Wednesday my friend and I went to
a coffee shop to study, as I sat with my steaming black coffee and computer I started
to journal, to journal about the past couple of days, weeks, and month. To journal
about the wonderful time of year that I don't like, why because I have decided
to look at my circumstances and not to God who holds me saying come, come and
rest. That little bit of soul searching I was able to use in my homework
assignment that was due this past week. I want to share with you my paper from
Theology class.
“And Pharaoh said, Who is the Lord, that I should obey His voice to let
Israel go? I know not the Lord, neither will I let Israel go” Exodus 5:2.
This year I have been dreading
facing singleness here at New Tribes. It’s a realization that I probable will
be going on the mission field still single. Over the past couple of months of
being here God has scratched me and I’m finding out more about myself and my
heavenly Father more so then any time before. The Lord may not take away these
desires; I may not get married but I pray that the Lord would grow me and that I
would grow closer to God’s heart. My heavenly Daddy (Abba Father) wants me to
come to Him, climb into His lap and pour out my heart, to share what I’m going
through, to share the little things with Him. I want to let Him hold me in His
strong arms, finding comfort and rest in His gentle embrace. Just resting my
head on His chest and listening to His heart beat.
Obeying
God is one of the greatest ways I can worship Him. I don’t think you can have
worship without obedience. Instead of obedience I have found myself replacing
my trust in God with worry. I’m worrying about the future over things that are
in God’s control. God has not given us a spirit of worry or fear; He tells us
that instead He has given us the spirit of power, love and sound mind (2 Timothy
1:7). As a human I am dependent, although many times I don’t admit it; I am
dependent on people around me for sustainment, life, and even emotion support. God
has created us to be dependent, to be dependent on Him. To turn to God, Jehovah
–Jireh, who will and has provided what we need. He loves, cares, and wants me
to come to Him with the issues of my heart although He already knows them. I
can’t do it on my own. He wants me to go to Him who can provide.
I was taking my problems, the discontentment that I was
facing out of God’s hands not even going to Him with them. By taking the worry
and my circumstances upon myself I was not obeying or worshiping God. Instead I
was making myself the same with God, making myself equal with Him. I was saying
that God was not infinite, not Sovereign, not all powerful, not greater than my
problems. I was disobeying Him by not trusting Him, and by my disobedience I was
not worshiping Him, but my actions where saying, “God you are not worth of my
worship and praise.” He has shown me that through these daily struggles He
wants me to grow, becoming who He wants me to be in Him. He is so much greater
than my little petty problems. He is Sovereign and in complete control overall.
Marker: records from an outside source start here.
Computed values

Task: estimate the SCAN+rVV10 result for LiTa3O8 in Cm.
Answer: ΔE$_{f}$ -2.99 eV per atom

Task: estimate the optB86b-vdW result for orthorhombic Ta$_{2}$Al$_{5}$Co in Cmmm (remark: not the ground state).
Answer: computed energy band gap 0.00 eV

Q: What does SevenNet-0 (machine-learned potential) give for RbCsZn2P2 in P-3m1?
A: The C$_{44}$ is 10.70 GPa, the Poisson's ratio ν$_{H}$ in the Hill approximation is 0.278, the v$_{L}$ (polycrystal) is 3.540 km/s, the polycrystalline transverse sound velocity is 1.963 km/s and the elastic Debye temperature θ$_{D}$ is 215.4 K.

Task: estimate the HISS result for monoclinic RbCdIrBr$_{4}$Cl$_{2}$ in C2.
Answer: effective mass of electrons 1.92 m_e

r2SCAN+rVV10 gives the reaction Mo(CO)6 → Mo(CO)5* + CO at a full inhibitor layer of 1,2,4-triazole (bound by triazole + OH* → C2H2N3* + H2O; 3.4 per nm²), less one molecule per cell, on non-crystalline SiO₂ with 4.1 surface OH groups per square nanometer (A = 1.45 nm² per cell) (remark: not checked against measurements; one patch of a glass that a learned potential made; the slab has a lower form) an E_TS relative to the separated reactants of 1.08 eV, a ΔE‡ (from the adsorbed state) of 1.77 eV, a TS energy on the inhibited surface relative to that on the uninhibited surface, each at its best site of 0.71 eV, a reaction energy from the separated reactants to the adsorbed products of 0.67 eV and a reaction energy including product desorption, relative to the separated reactants of 0.99 eV.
At the r²SCAN level, trigonal BaCdS₂ [P3m1] shows a formation energy per atom of -1.47 eV/atom.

Simulation summary

## MgSiN2 (P3m1)
DFT-PBEsol results
theoretical density: 3.074 g/cm3
average nearest-neighbor distance: 1.783 angstrom
unit-cell parameter a: 3.083 angstrom
lattice parameter c: 5.276 angstrom
d_avg (Si site to first-shell neighbours): 1.641 angstrom
measured: MgSiN2 (Pna21): density 3.12 g/cm³ (X-ray density, X-ray powder diffraction)

## HfSnS4 (P-3m1, #164), under an applied pressure of 1 GPa
GLLB-SC results
hole conductivity effective mass (directional harmonic mean): 0.692 m_e

## Ni5Te8 (P-3m1, #164)
PET-OMat-S (machine-learned potential) results
volume: 21.6 Å³/atom

## TlAuNP (R3m), at 3 GPa
PET-OMat-S (machine-learned potential) results
remark: doubtful: it relaxed to a cell whose proportions differ from the given one's by over 8%
volume: 19.8 Å³/atom

## PbHgSeTe (P63mc), +0.8% biaxial strain in the (0001) plane
PBE+D3(BJ) results
perpendicular strain ε_⊥ along the (0001) normal: -0.599 %

## BaSnO3 (Imma, #74), +1.6% strain applied along the [001] axis
DFT-PBEsol results
distance from tin to the furthest atom in its first coordination sphere: 2.081 angstrom

## SnGe2Si2 (Cm, #8)
DFT (r2SCAN) results
distance from germanium to the closest atom in its first coordination shell: 2.393 angstrom
distance from germanium to the furthest atom in its first coordination sphere: 2.637 angstrom

## LuNi2Si2 (I4/mmm, #139), (001) plane strained biaxially by -2%
DFT (LDA) results
electronic DOS in a window of about ±0.2 eV centered on the Fermi energy: 0.669 states/eV per atom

Cs2AgVS4 (Fddd), on the r2SCAN+rVV10 structure | G0W0 from HSE06 | calculated bandgap 3.00 eV
K3 Na1 Se8 Sn3 (P4/nbm) | GGA-PBE | atomic volume 32.5 Å^3/atom
cubic barium zirconate (Pm3̄m) | optB88-vdW | compression modulus 157 GPa
CuAs₂O₄ (copper(II) metaarsenite) (P4₂/mbc) | PBE0 | elastic stiffness coefficient c33 166 GPa | elastic stiffness coefficient c44 15.9 GPa | elastic stiffness coefficient c66 15.9 GPa
Cr2GaC (P63/mmc) | OFR2 (remark: in its own antiferromagnetic order) | magnetic moment per atom 0.00 μ_B/atom
zinc-blende AlAs (F-43m) | OFR2 | longitudinal velocity of sound 5.94 km s⁻¹ | speed of sound (shear) 3.37 km s⁻¹ | Θ_D 390 K; vs expt.: longitudinal speed of sound = 5.7 km/s (approximate, derived from GaAs/AlAs superlattice line frequencies with elastic model, along growth axis, Raman folded acoustic phonons), Debye temperature = 417 K (cubic, 300 K)
olivine-type Mg₂GeSe₄ | revPBE | cell length a 13.772 angstrom | cell length b 8.027 angstrom | lattice constant c 6.438 angstrom
zinc-blende cadmium selenide | rVV10 | orientation-averaged shear modulus G 13.1 GPa | Young's modulus of a randomly oriented polycrystal 36.0 GPa | isotropic Poisson ratio ν 0.370 | elastic stiffness coefficient c11 55.9 GPa | elastic stiffness coefficient c12 41.4 GPa | elastic stiffness coefficient c13 41.4 GPa; vs expt.: CdSe (F-43m): Young's modulus = 53 GPa (film, on GaSb (211)B substrate, nanoindentation); CdSe (P63mc): shear modulus = 15.3 GPa, Poisson's ratio = 0.37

First-principles data

We ran r²SCAN+rVV10 on La2NiSb2 [P63/mmc] and found that its volume-normalized absorption cross section of a small nanosphere in water (400–700 nm) is 14 μm²/μm³ and its volume-normalized absorption cross section of a small nanosphere in water (700–1350 nm) is 4.8 μm²/μm³.

When La2Ag [I4/mcm] is calculated with r²SCAN, the volume-normalized absorption cross section of a small nanosphere in water (400–700 nm) is 22 μm²/μm³ and the volume-normalized absorption cross section of a small nanosphere in water (700–1350 nm) is 3.5 μm²/μm³.

When tetragonal YB2C2 [I4/mcm, No. 140] is calculated with r²SCAN, the volume-normalized absorption cross section of a small nanosphere in water (400–700 nm) is 19 μm²/μm³ and the volume-normalized absorption cross section of a small nanosphere in water (700–1350 nm) is 22 μm²/μm³.

We ran r²SCAN on GeP3 [Pmm2] and found that its volume-normalized absorption cross section of a small nanosphere in water (400–700 nm) is 8.5 μm²/μm³ and its volume-normalized absorption cross section of a small nanosphere in water (700–1350 nm) is 1.9 μm²/μm³.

He is El Roi, the God who sees me, the name Hagar used for God when He saw her affliction.
God is interested in the details of my life and sees them. He is Jehovah –Shammah, Who is always
present and never leaves us, but indwells us.
God wants for me to get to know Him more and more and to be
conformed to His image. As I am reading His Word, running to Him, and climbing
into His gentle embrace, sharing my fears, worries, daily life, I am sharing my
heart with Him, my Daddy. I will be conformed to Him, Christ’s life being lived
out in my life. God has used my circumstances of being discontent in my present
circumstances to show me that I was not trusting in Him. I will get to know God
better in and through my experiences and circumstances by constantly turning and
seeking Him –my Abba Father. As I get to know God and see that He is faithful I
can say “Lord I trust You, You are Faithful, worthy of my praise and worship.” I
trusted God with my salvation I can trust Him my heavenly Father in this.